Exercise objective
According to the mailing list message on thread-local variables, what can the first attempt to even read a __thread variable lead to?

Text section
Re: (L) Prelim RFR: 8132510: Replace ThreadLocalStorage with compiler/language-based thread-local variables

David Holmes Tue, 10 Nov 2015 03:27:35 -0800

Sorry the formatting of the replies is getting totally screwed up now :(


On 10/11/2015 8:20 PM, Thomas Stüfe wrote:

Hi David,

On Fri, Nov 6, 2015 at 11:20 PM, David Holmes <[email protected]
<mailto:[email protected]>> wrote:

    On 6/11/2015 9:52 PM, Thomas Stüfe wrote:

        Hi David,

        On Fri, Nov 6, 2015 at 7:26 AM, David Holmes
        <[email protected] <mailto:[email protected]>
        <mailto:[email protected]
        <mailto:[email protected]>>> wrote:

             Hi Jeremy,

             Okay I have read:

        https://sourceware.org/glibc/wiki/TLSandSignals

             and the tree of mail postings referenced therefrom - great
        reading! :)

             So basic problem: access to __thread variables is not
        async-signal-safe

             Exacerbator to problem: first attempt to even read a __thread
             variable can lead to allocation which is the real problem in
             relation to async-signal-safety

             I mention the exacerbator because pthread_getspecific and
             pthread_setSpecific are also not async-signal-safe but we
        already
             use them. However, pthread_getspecific is in fact (per
        email threads
             linked above) effectively async-signal-safe, and further a
        call to
             pthread_getspecific never results in a call to
        pthread_setspecific
             or an allocation. Hence the pthread functions are almost,
        if not
             completely, safe in practice with reasonable uses (ie only
        read from
             signal handler). Which explain this code in existing
        Thread::current()

             #ifdef PARANOID
                // Signal handler should call
        ThreadLocalStorage::get_thread_slow()
                Thread* t = ThreadLocalStorage::get_thread_slow();
                assert(t != NULL && !t->is_inside_signal_handler(),
                       "Don't use Thread::current() inside signal handler");
             #endif

             So problem scenario is: use of __thread variable (that
        belongs to
             the shared-library) in a signal handler.

             Solution 0: don't do that. Seriously - like any other
             async-signal-unsafe stuff we should not be using it in real
        signal
             handlers. The crash handler is a different matter - we try
        all sorts
             there because it might work and you can't die twice.

             Otherwise: narrow the window of exposure.

             1. We ensure we initialize thread_current (even with a
        dummy value)
             as early as possible in the thread that loads libjvm. As we
        have no
             signal handlers installed at that point that might use the same
             variable, we can not hit the problem scenario.

             2. We ensure we initialize thread_current in a new thread
        with all
             signals blocked. This again avoids the problem scenario.

             3. We initialize thread_current in an attaching thread as
        soon as
             possible and we again first block all signals.

Recorded data
Relaxed crystal structures

La2CuNiO5 (C2/c), relaxed in r2SCAN+U:
{"group": "C2/c", "cell": {"a": 7.917, "b": 7.959, "c": 7.45, "beta": 95.31}, "sites": [["La", "8f", 0.2486, 0.2652, 0.2493], ["Ni", "4a", 0, 0, 0], ["Cu", "4b", 0, 0.5, 0], ["O", "4e", 0, -0.063, 0.25], ["O", "8f", 0.2655, 0.0375, 0.0308], ["O", "8f", -0.0336, 0.2638, 0.0438]]}

Cu2Ni3O5 (C2/m), relaxed in r2SCAN+U:
{"group": "C2/m", "cell": {"a": 5.328, "b": 2.863, "c": 12.472, "beta": 98.77}, "sites": [["Cu", "4i", 0.4412, 0, 0.1033], ["Ni", "4i", 0.2674, 0, 0.3042], ["Ni", "2c", 0, 0, 0.5], ["O", "2a", 0, 0, 0], ["O", "4i", 0.9181, 0, 0.2101], ["O", "4i", 0.6332, 0, 0.4022]]}

La2CuNiO5 (P2/c), relaxed in r2SCAN+U:
{"group": "P2/c", "cell": {"a": 5.391, "b": 7.884, "c": 7.884, "beta": 135.59}, "sites": [["La", "4g", 0.502, 0.2251, 0.499], ["Ni", "2a", 0, 0, 0], ["Cu", "2c", 0, 0.5, 0], ["O", "2e", 0, -0.0302, 0.25], ["O", "2f", 0.5, -0.0249, 0.25], ["O", "2e", 0, 0.5524, 0.25], ["O", "4g", 0.0433, 0.267, 0.0625]]}

La2CuNiO5 (C2/m), relaxed in r2SCAN+U:
{"group": "C2/m", "cell": {"a": 7.467, "b": 7.916, "c": 7.932, "beta": 93.38}, "sites": [["La", "4i", 0.0004, 0, 0.2672], ["La", "4i", 0.4984, 0, 0.7325], ["Cu", "4e", 0.25, 0.25, 0], ["Ni", "4f", 0.25, 0.25, 0.5], ["O", "4h", 0, 0.3119, 0.5], ["O", "4i", 0.1968, 0, 0.5247], ["O", "4i", 0.2657, 0, 0.965], ["O", "8j", 0.2285, 0.2204, 0.2326]]}

CuNiO2 (Cmcm), relaxed in r2SCAN+U:
{"group": "Cmcm", "cell": {"a": 2.818, "b": 5.47, "c": 10.056}, "sites": [["Ni", "4a", 0, 0, 0], ["Cu", "4c", 0, 0.7985, 0.25], ["O", "8f", 0, 0.3102, 0.1146]]}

Written solution
It can lead to allocation.